Carroll’s attorneys filed papers in Manhattan federal court Tuesday demanding President Donald Trump pay a $5 million civil jury verdict, after the U.S. Supreme Court declined Monday to hear his appeal of the 2023 case.

The jury award has grown to nearly $5.8 million with accrued interest. Carroll’s legal team said Trump resumed making defamatory statements about their client even as his lawyers sought yet another delay on the payment.

“To date, Carroll has agreed to each of Defendant’s many requests to delay the payment he owes her,” attorneys Roberta Kaplan, D. Brandon Trice, and Maximilian T. Crema wrote in the Tuesday filing. “Given the extraordinary lengths he has taken to avoid such payments and that each of those efforts has been denied in full, that cooperation ends today. It is time for him to pay Carroll.”

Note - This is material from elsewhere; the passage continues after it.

0.2406], ["N", 0.6667, 0.6667, 0.2406], ["N", 0.8333, 1.0, 0.2406], ["N", 0.6667, 0.1667, 0.2406], ["N", 0.8333, 0.5, 0.2406], ["N", 0.0, 0.8333, 0.2406], ["N", 1.0, 0.3333, 0.2406], ["H", 0.3333, 1.0, 0.2628], ["H", 0.1667, 0.1667, 0.2628], ["H", 0.3333, 0.5, 0.2628], ["H", 0.5, 0.8333, 0.2628], ["H", 0.6667, 0.6667, 0.2628], ["H", 0.6667, 0.1667, 0.2628], ["H", 0.8333, 0.5, 0.2628], ["H", 0.0, 0.8333, 0.2628], ["H", 1.0, 0.3333, 0.2628], ["Y", 0.3428, 0.4608, 0.6787], ["Zn", 0.5174, 0.3356, 0.6776], ["Zn", 0.878, 0.5812, 0.8157], ["O", 0.4637, 0.6429, 0.7121], ["Y", 0.1494, 0.9591, 0.9346], ["O", 0.6326, 0.9019, 0.8377], ["Y", 0.9001, 0.4324, 0.7518], ["Y", 0.1947, 0.754, 0.8683], ["Y", 0.6151, 0.619, 0.7371], ["Zn", 0.5298, 0.3243, 0.761], ["O", 0.978, 0.9959, 0.9548], ["O", 0.3559, 0.1917, 0.6534], ["O", 0.8314, 0.1575, 0.6521], ["O", 0.1637, 0.9762, 0.7139], ["O", 0.6081, 0.0367, 0.9005], ["O", 0.8809, 0.5965, 0.7727], ["Y", 0.5003, 0.8209, 0.6856], ["O", 0.3585, 0.1906, 0.7807], ["O", 0.0076, 0.6644, 0.7073], ["O", 0.9961, 0.2728, 0.9009], ["O", 0.6053, 0.6257, 0.903], ["O", 0.8432, 0.6805, 0.6547], ["O", 0.8236, 0.8142, 0.7265], ["O", 0.3099, 0.7766, 0.8224], ["Zn", 0.5186, 0.9496, 0.8623], ["O", 0.9354, 0.3459, 0.7934], ["Y", 0.9172, 0.8062, 0.7718], ["O", 0.4069, 0.6212, 0.7779], ["Y", 0.7029, 0.2223, 0.8128], ["O", 0.6796, 0.0433, 0.778], ["O", 0.865, 0.757, 0.8203], ["O", 0.6522, 0.0001, 0.7125], ["O", 0.5525, 0.5619, 0.8392], ["Y", 0.5075, 0.8313, 0.7954], ["Y", 0.552, 0.078, 0.744], ["O", 0.1336, 0.584, 0.7592], ["Y", 0.9184, 0.4206, 0.8688], ["O", 0.1954, 0.1325, 0.9003], ["Y", 0.3774, 0.395, 0.8087], ["O", 0.0803, 0.5788, 0.8994], ["O", 0.1993, 0.8237, 0.9593], ["Y", 0.3592, 0.1117, 0.8741], ["O", 0.4862, 0.078, 0.8364], ["Y", 0.157, 0.6459, 0.6752], ["O", 0.1652, 0.3348, 0.6514], ["O", 0.8542, 0.9169, 0.8775], ["O", 0.8423, 0.3287, 0.7065], ["Y", 0.3182, 0.0147, 0.6795], ["O", 0.6503, 0.8204, 0.9561], ["O", 0.1931, 0.3369, 0.779], ["Y", 0.1692, 0.2751, 0.8699], ["Y", 0.6195, 0.4508, 0.8744], ["Y", 0.2675, 0.4957, 0.7431], ["O", 0.3644, 0.2854, 0.85], ["Y", 0.7989, 0.8055, 0.926], ["O", 0.9665, 0.0356, 0.7804], ["Y", 0.0015, 0.268, 0.6842], ["O", 0.5635, 0.4938, 0.7775], ["O", 0.5161, 0.4949, 0.6526], ["O", 0.1657, 0.3192, 0.9583], ["O", 0.3174, 0.3408, 0.7213], ["O", 0.1627, 0.479, 0.7008], ["Y", 0.1788, 0.1463, 0.7468], ["O", 0.6692, 0.3337, 0.6525], ["Y", 0.8085, 0.0003, 0.7454], ["Y", 0.8196, 0.5079, 0.682], ["O", 0.3444, 0.6591, 0.9553], ["O", 0.7117, 0.3857, 0.961], ["Y", 0.8113, 0.0863, 0.8834], ["O", 0.8212, 0.1749, 0.9564], ["Zn", 0.9839, 0.1716, 0.944], ["O", 0.9757, 0.779, 0.9063], ["O", 0.2879, 0.9291, 0.9028], ["O", 0.6386, 0.4722, 0.7098], ["Y", 0.1599, 0.4836, 0.9307], ["O", 0.78, 0.426, 0.9002], ["O", 0.7385, 0.421, 0.8377], ["O", 0.4867, 0.4789, 0.9616], ["O", 0.3279, 0.8293, 0.7037], ["O", 0.9804, 0.4873, 0.6523], ["O", 0.501, 0.2724, 0.9045], ["Zn", 0.0078, 0.8881, 0.8706], ["O", 0.1592, 0.8346, 0.6537], ["Y", 0.4408, 0.6153, 0.871], ["O", 0.9976, 0.1496, 0.7231], ["Y", 0.6537, 0.2161, 0.9328], ["O", 0.6731, 0.2816, 0.7656], ["Y", 0.3571, 0.3124, 0.9331], ["O", 0.0036, 0.1455, 0.8384], ["O", 0.8433, 0.6949, 0.9596], ["Y", 0.4027, 0.865, 0.9321], ["Zn", 0.5072, 0.6374, 0.9424], ["O", 0.5027, 0.1633, 0.7052], ["O", 0.8022, 0.2131, 0.8513], ["O", 0.0372, 0.5897, 0.837], ["O", 0.1351, 0.9082, 0.7724], ["Y", 0.1717, 0.5557, 0.8063], ["Y", 0.6748, 0.167, 0.6778], ["O", 0.991, 0.0014, 0.6546], ["Y", 0.295, 0.9792, 0.8058], ["O", 0.702, 0.8001, 0.7801], ["Y", 0.9694, 0.8549, 0.6861], ["O", 0.2551, 0.4697, 0.8394], ["Zn", 0.0166, 0.2241, 0.799], ["O", 0.021, 0.5015, 0.961], ["O", 0.3863, 0.9128, 0.7684], ["O", 0.3031, 0.1387, 0.9609], ["O", 0.1688, 0.9312, 0.8477], ["O", 0.4986, 0.9855, 0.6539], ["O", 0.3075, 0.4482, 0.9017], ["Y", 0.1843, 0.7921, 0.7407], ["O", 0.3926, 0.7706, 0.8848], ["Y", 0.8373, 0.9396, 0.8251], ["Y", 0.9095, 0.5726, 0.9347], ["Zn", 0.6646, 0.6403, 0.8064], ["O", 0.5124, 0.0388, 0.9602], ["O", 0.3519, 0.6619, 0.6534]]}, "definitions": "The barrier for holes is the channel's valence edge less the insulator's, and that for electrons is the insulator's conduction edge less the channel's. By our own rule, the glass's valence edge passes over one filled level for every 20 anions, which in oxides usually puts it 0.2 to 0.7 eV under the highest, and with nitrogen can put it further. Its conduction edge passes over up to as many empty levels that are spread over fewer than ten atoms.", "run_times": ["r²SCAN and HSE06 on the channel's crystal (4 atoms): 11 s on 16 vCPUs (Intel Xeon).", "melt, quench and vibrations of the glass with PET-MAD, 6 runs (108 atoms): 1,676 to 2,705 s each on 4 vCPUs (AMD EPYC).", "r²SCAN relaxation of the glass in the DFT code, 6 runs (108 atoms): 111 to 340 s each on 16 vCPUs (Intel Xeon).", "levels of the glass in the DFT code, once with HSE06 and twice with dielectric-dependent PBE0, 6 runs (108 atoms): 413 to 805 s each on 16 vCPUs (Intel Xeon).", "melt and quench of the insulator on the channel with PET-MAD, 10 runs (285 atoms): 758 to 1,518 s each on 16 vCPUs (AMD EPYC, Intel Xeon).", "r²SCAN relaxation of the stack in the DFT code, 10 runs (375 atoms): 410 to 1,072 s each on 16 vCPUs (Intel Xeon)."]}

The Supreme Court rejected Trump’s petition without noted dissent. Within minutes of the decision becoming public, Trump posted on social media calling the case a “Weaponization and Lawfare Case” and vowed to keep fighting. His legal team then contacted Carroll’s attorneys asking that the payout be held while they petitioned the high court to reconsider. Carroll’s lawyers rejected that request and filed the court papers the following day.

The $5 million verdict came from a 2023 civil trial that Trump did not attend. Carroll, 82, testified that Trump sexually abused her in the spring of 1996 in a changing room at a midtown Manhattan luxury department store. The jury found in her favor on both the sexual abuse and defamation claims.

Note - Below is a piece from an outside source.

0.1689, 0.1677, 0.0554], ["Ga", 0.3336, 0.4963, 0.0562], ["Ga", 0.504, 0.8378, 0.0561], ["Ga", 0.5012, 0.333, 0.0543], ["Ga", 0.6663, 0.6661, 0.0549], ["Ga", 0.8352, 0.0008, 0.0542], ["Ga", 0.6657, 0.1655, 0.0537], ["Ga", 0.8327, 0.5006, 0.0541], ["Ga", 0.999, 0.8325, 0.0551], ["Ga", 0.9978, 0.3321, 0.054], ["N", 0.0, 0.5, 0.0685], ["N", 0.1667, 0.8333, 0.0685], ["N", 0.0, 0.0, 0.0685], ["N", 0.1667, 0.3333, 0.0685], ["N", 0.3333, 0.6667, 0.0685], ["N", 0.3333, 0.1667, 0.0685], ["N", 0.5, 0.5, 0.0685], ["N", 0.6667, 0.8333, 0.0685], ["N", 0.5, 0.0, 0.0685], ["N", 0.6667, 0.3333, 0.0685], ["N", 0.8333, 0.6667, 0.0685], ["N", 0.8333, 0.1667, 0.0685], ["Ga", 0.0, 0.5, 0.1099], ["Ga", 0.1667, 0.8333, 0.1099], ["Ga", 0.0, 0.0, 0.1099], ["Ga", 0.1667, 0.3333, 0.1099], ["Ga", 0.3333, 0.6667, 0.1099], ["Ga", 0.3333, 0.1667, 0.1099], ["Ga", 0.5, 0.5, 0.1099], ["Ga", 0.6667, 0.8333, 0.1099], ["Ga", 0.5, 0.0, 0.1099], ["Ga", 0.6667, 0.3333, 0.1099], ["Ga", 0.8333, 0.6667, 0.1099], ["Ga", 0.8333, 0.1667, 0.1099], ["N", 0.1667, 0.6667, 0.1234], ["N", 0.3333, 1.0, 0.1234], ["N", 0.1667, 0.1667, 0.1234], ["N", 0.3333, 0.5, 0.1234], ["N", 0.5, 0.8333, 0.1234], ["N", 0.5, 0.3333, 0.1234], ["N", 0.6667, 0.6667, 0.1234], ["N", 0.8333, 1.0, 0.1234], ["N", 0.6667, 0.1667, 0.1234], ["N", 0.8333, 0.5, 0.1234], ["N", 0.0, 0.8333, 0.1234], ["N", 1.0, 0.3333, 0.1234], ["Ga", 0.1667, 0.6667, 0.1649], ["Ga", 0.3333, 1.0, 0.1649], ["Ga", 0.1667, 0.1667, 0.1649], ["Ga", 0.3333, 0.5, 0.1649], ["Ga", 0.5, 0.8333, 0.1649], ["Ga", 0.5, 0.3333, 0.1649], ["Ga", 0.6667, 0.6667, 0.1649], ["Ga", 0.8333, 1.0, 0.1649], ["Ga", 0.6667, 0.1667, 0.1649], ["Ga", 0.8333, 0.5, 0.1649], ["Ga", 0.0, 0.8333, 0.1649], ["Ga", 1.0, 0.3333, 0.1649], ["N", 0.0, 0.5, 0.1784], ["N", 0.1667, 0.8333, 0.1784], ["N", 0.0, 0.0, 0.1784], ["N", 0.1667, 0.3333, 0.1784], ["N", 0.3333, 0.6667, 0.1784], ["N", 0.3333, 0.1667, 0.1784], ["N", 0.5, 0.5, 0.1784], ["N", 0.6667, 0.8333, 0.1784], ["N", 0.5, 0.0, 0.1784], ["N", 0.6667, 0.3333, 0.1784], ["N", 0.8333, 0.6667, 0.1784], ["N", 0.8333, 0.1667, 0.1784], ["Ga", 0.0, 0.5, 0.2198], ["Ga", 0.1667, 0.8333, 0.2198], ["Ga", 0.0, 0.0, 0.2198], ["Ga", 0.1667, 0.3333, 0.2198], ["Ga", 0.3333, 0.6667, 0.2198], ["Ga", 0.3333, 0.1667, 0.2198], ["Ga", 0.5, 0.5, 0.2198], ["Ga", 0.6667, 0.8333, 0.2198], ["Ga", 0.5, 0.0, 0.2198], ["Ga", 0.6667, 0.3333, 0.2198], ["Ga", 0.8333, 0.6667, 0.2198], ["Ga", 0.8333, 0.1667, 0.2198], ["N", 0.1667, 0.6667, 0.2333], ["N", 0.3333, 1.0, 0.2333], ["N", 0.1667, 0.1667, 0.2333], ["N", 0.3333, 0.5, 0.2333], ["N", 0.5, 0.8333, 0.2333], ["N", 0.5, 0.3333, 0.2333], ["N", 0.6667, 0.6667, 0.2333], ["N", 0.8333, 1.0, 0.2333], ["N", 0.6667, 0.1667, 0.2333], ["N", 0.8333, 0.5, 0.2333], ["N", 0.0, 0.8333, 0.2333], ["N", 1.0, 0.3333, 0.2333], ["H", 0.3333, 1.0, 0.2549], ["H", 0.1667, 0.1667, 0.2549], ["H", 0.3333, 0.5, 0.2549], ["H", 0.5, 0.8333, 0.2549], ["H", 0.6667, 0.6667, 0.2549], ["H", 0.6667, 0.1667, 0.2549], ["H", 0.8333, 0.5, 0.2549], ["H", 0.0, 0.8333, 0.2549], ["H", 1.0, 0.3333, 0.2549], ["O", 0.8737, 0.4252, 0.8009], ["O", 0.4806, 0.0913, 0.9076], ["O", 0.4393, 0.4861, 0.6313], ["La", 0.9024, 0.1374, 0.7168], ["O", 0.1722, 0.4672, 0.9129], ["O", 0.4156, 0.5107, 0.7435], ["O", 0.9354, 0.1342, 0.8139], ["O", 0.016, 0.1716, 0.9142], ["O", 0.1496, 0.5634, 0.7103], ["O", 0.5908, 0.2944, 0.8396], ["La", 0.9295, 0.1016, 0.8659], ["La", 0.5064, 0.0655, 0.8555], ["O", 0.9027, 0.6266, 0.7496], ["O", 0.5629, 0.0262, 0.8091], ["La", 0.466, 0.5572, 0.7942], ["O", 0.1882, 0.734, 0.9078], ["La", 0.8527, 0.6656, 0.799], ["La", 0.9095, 0.858, 0.6597], ["O", 0.8111, 0.6466, 0.6339], ["O", 0.8159, 0.2818, 0.7421], ["O", 0.4, 0.9114, 0.6974], ["O", 0.4879, 0.004, 0.6336], ["La", 0.0107, 0.4905, 0.7512], ["O", 0.0279, 0.8779, 0.9085], ["La", 0.5338, 0.8498, 0.6609], ["La", 0.0995, 0.6411, 0.668], ["O", 0.242, 0.5902, 0.7849], ["O", 0.0908, 0.8456, 0.6877], ["O", 0.959, 0.9261, 0.8451], ["La", 0.5998, 0.9764, 0.9239], ["O", 0.1627, 0.3549, 0.9627], ["O", 0.1401, 0.7967, 0.9621], ["La", 0.6434, 0.2765, 0.7896], ["O", 0.4385, 0.9246, 0.9607], ["O", 0.0684, 0.2663, 0.749], ["La", 0.1067, 0.0482, 0.803], ["O", 0.1161, 0.2269, 0.6891], ["O", 0.7459, 0.8982, 0.8983], ["La", 0.8356, 0.4127, 0.8562], ["O", 0.527, 0.1405, 0.7499], ["La", 0.5667, 0.3315, 0.9272], ["O", 0.5406, 0.7225, 0.6989], ["La", 0.0239, 0.8525, 0.7346], ["O", 0.0877, 0.0284, 0.9653], ["La", 0.2568, 0.9936, 0.9329], ["Sn", 0.2074, 0.3162, 0.9251], ["La", 0.7027, 0.7138, 0.8643], ["O", 0.9046, 0.8882, 0.7744], ["O", 0.8599, 0.4507, 0.6799], ["La", 0.3101, 0.012,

Carroll first described the alleged encounter publicly in 2019, while Trump was serving his first term in office. Trump has repeatedly denied knowing Carroll, accused her of fabricating the allegation to promote a book she published around that time, and characterized all related litigation as politically motivated.

A separate trial in January 2024 resulted in a second verdict against Trump. A Manhattan jury awarded Carroll $83 million in defamation damages at that proceeding, during which Trump briefly testified. That award remains under appeal.

Judge Lewis A. Kaplan, who presided over both trials and is unrelated to Carroll’s lead attorney Roberta Kaplan, instructed the 2024 jury to accept the factual findings from the earlier trial and decide only the dollar amount Trump owed for statements he made about Carroll during his presidency.